## Reading text:
+===+

If “jumping the shark” means you’re past your prime, how do we describe this lady?
The really amazing part is near the end of the vid.
If “jumping the shark” means you’re past your prime, how do we describe this lady?
The really amazing part is near the end of the vid.
Has been around for a while. What I don’t like about it is that they’re feeding them, thus basically training them to associate divers with food. Not smart to do.
The shark’s nose, if my memory serves me right, is the spot where they can literally “smell” electric fields that every animal creates.

+===+

## Exercise details:
For each statement, say yes or no as to whether it agrees with the comments on the shark video, and quote the deciding words exactly: (a) The really amazing part is at the start of the vid. (b) Feeding them basically trains them to connect divers with food. (c) Only a few animals create electric fields.

## Dataset section:

+===+

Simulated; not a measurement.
{"property": "migration barrier, by several methods", "host": "MgO", "host_structure": "rock-salt", "defect": "interstitial S", "charge": 2, "unpaired_electrons": 0, "definition": "The highest point of the lowest path that was found on which the guest can travel without end in at least one direction, counted from the defect's lowest form (a form is a relaxed local minimum), at a fixed charge and spin. As for diffusion in equilibrium, the path needn't pass through that form, though a guest that starts there has to get out of it first. The guest may take a host atom's site while that atom stays beside it (within 3.3 Å for the lowest form, unless the path has a lower one, and about 4.7 Å on the way, or 0.3 Å more in the larger cell). It leaves out the energy to form the defect, and any trapping at others. That path is r²SCAN's, for travel within the (1 1 1) plane. A rough first look in r²SCAN tried the charges +2, 0 and −2. This one was taken as the lowest of those over part of the gap. It needn't be the stable one at a given Fermi level.", "in_every_method": "The structures are r²SCAN's, in fixed supercells on the host's r²SCAN lattice, and the other methods' values are at those. A method shares the doubts of those that it builds on. There is no zero-point, thermal or spin–orbit term, and the two functionals have no added dispersion term. The values are for supercells with no spin polarisation, and a state with opposite moments on two parts of the defect can be lower. A charged cell has a uniform background, and no correction, which would nearly cancel in a barrier.", "check_against_measurements": "The only measured barriers of interstitials in oxides were of H, Li and He in TiO₂, SnO₂ and In₂O₃. The methods agreed far better with each other than with those. The search can miss a lower form or path, which no later method would mend, and a measured barrier can include trapping or be along a harder direction.", "methods": [{"method": "r²SCAN", "program": "dft", "how": "Plane-wave PAW DFT, on the host's r²SCAN lattice, with the supercell fixed and all atoms free. Forms were relaxed from many starts and joined by climbing-image elastic bands, in r²SCAN at 420 eV, in 128 sites with one mean-value k-point. The search then went on from its low forms and hops in 250 sites with the Γ point. In all it took 95 relaxations and 79 bands in r²SCAN. r²SCAN's barrier is from single points on the deciding structures, at 520 eV with one mean-value k-point. Those runs were made earlier, and aren't among the times below.", "known_error": "It missed 5 measured barriers in oxides by 0.42 eV on average (at worst 1.16 too low).", "barrier_eV": 0.33}, {"method": "HSE06", "program": "dft", "how": "r²SCAN's value, plus the change from r²SCAN to HSE06 in self-consistent single points, in 128 sites at 520 eV with one mean-value k-point.", "known_error": "It missed 5 measured barriers in oxides by 0.44 eV on average (at worst 1.17 too low).", "barrier_eV": 0.66}, {"method": "RPA+ on r²SCAN's orbitals", "program": "dft", "how": "r²SCAN's value, plus the change from r²SCAN to exact exchange with random-phase correlation and a local short-range correction, evaluated once on r²SCAN's orbitals. That is for the whole cell of 128 sites at 500 eV, without the cores' correlation, at the one k-point (½, ½, 0).", "known_error": "It missed 5 measured barriers in oxides by 0.47 eV on average (at worst 1.16 too low). Another k-point moved its change by up to 0.24 eV in a test with a small gap, and by 0.03 or less in four others.", "barrier_eV": 0.57, "each_run_with_its_scf": ["38.3 minutes on 32 vCPUs, with 34 GiB", "40.2 minutes on 32 vCPUs, with 34 GiB"]}, {"method": "RPA+ on HSE06's orbitals", "program": "dft", "how": "HSE06's value, plus the change from HSE06 to exact exchange with random-phase correlation and a local short-range correction, evaluated once on HSE06's orbitals. That is for the whole cell of 128 sites at 500 eV, without the cores' correlation, at the one k-point (½, ½, 0).", "known_error": "It missed 5 measured barriers in oxides by 0.47 eV on average (at worst 1.16 too low). Other k-points moved its change by up to 0.05 eV in five hops in Si and Ge.", "barrier_eV": 0.59, "each_run_with_its_scf": ["55.3 minutes on 60 vCPUs, with 48 GiB", "59.5 minutes on 60 vCPUs, with 47 GiB"]}, {"method": "CCSD(T) embedded in RPA+", "program": "dft", "how": "The value in RPA+ on HSE06's orbitals, plus the change when coupled cluster with singles, doubles and perturbative triples replaces it for a region around the defect, in the same cell and at the same k-point. It keeps about 8 to 11 virtual natural orbitals for each occupied one, with an MP2 correction for more. The rest of the crystal stays in RPA+.", "known_error": "It missed 5 measured barriers in oxides by 0.46 eV on average (at worst 1.13 too low). A larger region or more virtual orbitals moved it by up to 0.03 eV in five simple closed-shell hops.", "why_null": "It wasn't run, since a region of whole shells, with all the nearest neighbours of the atoms that change, would have over about 48 occupied orbitals, the limit that was set for these machines' memory.", "barrier_eV": null}], "structures": {"about": "r²SCAN's places in the smaller cell, in Å, of the atoms near the change, at the minimum and then at the saddle, where like atoms are paired by nearness. The saddle needn't lie beside the minimum, so the arrows needn't show a single hop, and an atom's periodic image may be nearer to the guest than the place that is shown.", "unit_cell_ang": [[4.204, 0.0, 0.0], [0.0, 4.204, 0.0], [0.0, 0.0, 4.204]], "supercell_ang": [[0.0, 8.409, 8.409], [8.409, 0.0, 8.409], [8.409, 8.409, 0.0]], "atoms": ["S 0.00 0.00 0.00 → -0.34 -0.06 -0.29", "O 0.50 0.71 1.49 → 0.63 0.96 1.66", "Mg -1.77 -1.30 -0.25 → -1.88 -1.52 -0.10", "Mg 1.19 1.59 -0.79 → 1.11 1.47 -0.48", "O 1.02 -1.29 -0.14 → 0.88 -1.29 -0.29", "O -1.61 1.21 -0.25 → -1.61 1.20 -0.29", "O 0.68 3.28 -0.29 → 0.69 3.27 -0.31", "O -3.64 -1.09 -0.28 → -3.67 -1.10 -0.28", "O 2.92 1.04 -0.31 → 2.91 1.04 -0.31", "O -1.43 -3.22 -0.28 → -1.44 -3.32 -0.27", "O 0.72 1.07 -2.54 → 0.75 1.10 -2.45", "O -1.52 -1.16 1.86 → -1.50 -1.16 1.86", "Mg 0.74 -1.29 1.98 → 0.70 -1.16 1.89", "O -1.40 -1.06 -2.30 → -1.37 -1.03 -2.25", "Mg -1.58 1.03 1.84 → -1.50 1.05 1.87", "Mg 2.87 0.99 1.78 → 2.83 1.00 1.81", "Mg 0.65 3.24 1.78 → 0.66 3.17 1.81", "Mg 0.66 1.00 4.02 → 0.67 1.01 3.94", "Mg 2.91 3.26 -0.26 → 2.88 3.23 -0.29", "Mg 0.63 3.26 -2.54 → 0.68 3.21 -2.47", "Mg -3.57 -3.22 -0.29 → -3.63 -3.29 -0.29", "Mg 2.91 0.99 -2.53 → 2.87 1.02 -2.47", "Mg 0.71 -1.09 -2.48 → 0.75 -1.11 -2.48", "O 2.75 3.10 -2.35 → 2.79 3.14 -2.38", "Mg -3.60 -1.10 1.86 → -3.62 -1.08 1.88", "Mg -1.46 -3.23 1.85 → -1.43 -3.27 1.88", "Mg -1.44 1.05 -2.39 → -1.45 1.09 -2.46", "Mg -3.56 -1.07 -2.41 → -3.58 -1.06 -2.39", "Mg -1.41 -3.20 -2.40 → -1.41 -3.23 -2.39", "O 2.81 -1.09 1.84 → 2.79 -1.08 1.81", "O -1.41 3.12 1.82 → -1.42 3.13 1.81", "Mg -3.61 1.06 -0.29 → -3.63 1.04 -0.29", "O 2.73 3.08 1.78 → 2.76 3.10 1.78", "O 0.67 -1.08 3.93 → 0.67 -1.08 3.90", "O -1.41 1.01 3.88 → -1.42 1.01 3.90", "O -3.57 -3.21 1.81 → -3.55 -3.20 1.80", "O 2.72 1.01 3.86 → 2.75 1.01 3.88", "O 0.67 3.07 3.86 → 0.67 3.10 3.88", "Mg -1.45 3.19 -0.29 → -1.45 3.22 -0.30", "Mg 0.70 -3.29 -0.28 → 0.70 -3.30 -0.29", "Mg 2.95 -1.11 -0.29 → 2.89 -1.10 -0.30", "O -3.53 -3.18 -2.38 → -3.51 -3.16 -2.37"]}, "run_times": ["r²SCAN single point, in the DFT code, 2 runs (129 atoms): 11 to 13 s each on 16 vCPUs (AMD EPYC).", "HSE06 single point, in the DFT code, 2 runs (129 atoms): 74 to 85 s each on 16 vCPUs (AMD EPYC).", "RPA+ single point on r²SCAN's orbitals, in the DFT code, 2 runs (129 atoms): 2,301 to 2,412 s each on 32 vCPUs (AMD EPYC).", "RPA+ single point on HSE06's orbitals, in the DFT code, 2 runs (129 atoms): 3,319 to 3,568 s each on 60 vCPUs (Intel Xeon)."]}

+===+

## Solution for this problem:
(a) No: "near the end of the vid". (b) Yes: "basically training them to associate divers with food". (c) No: "electric fields that every animal creates".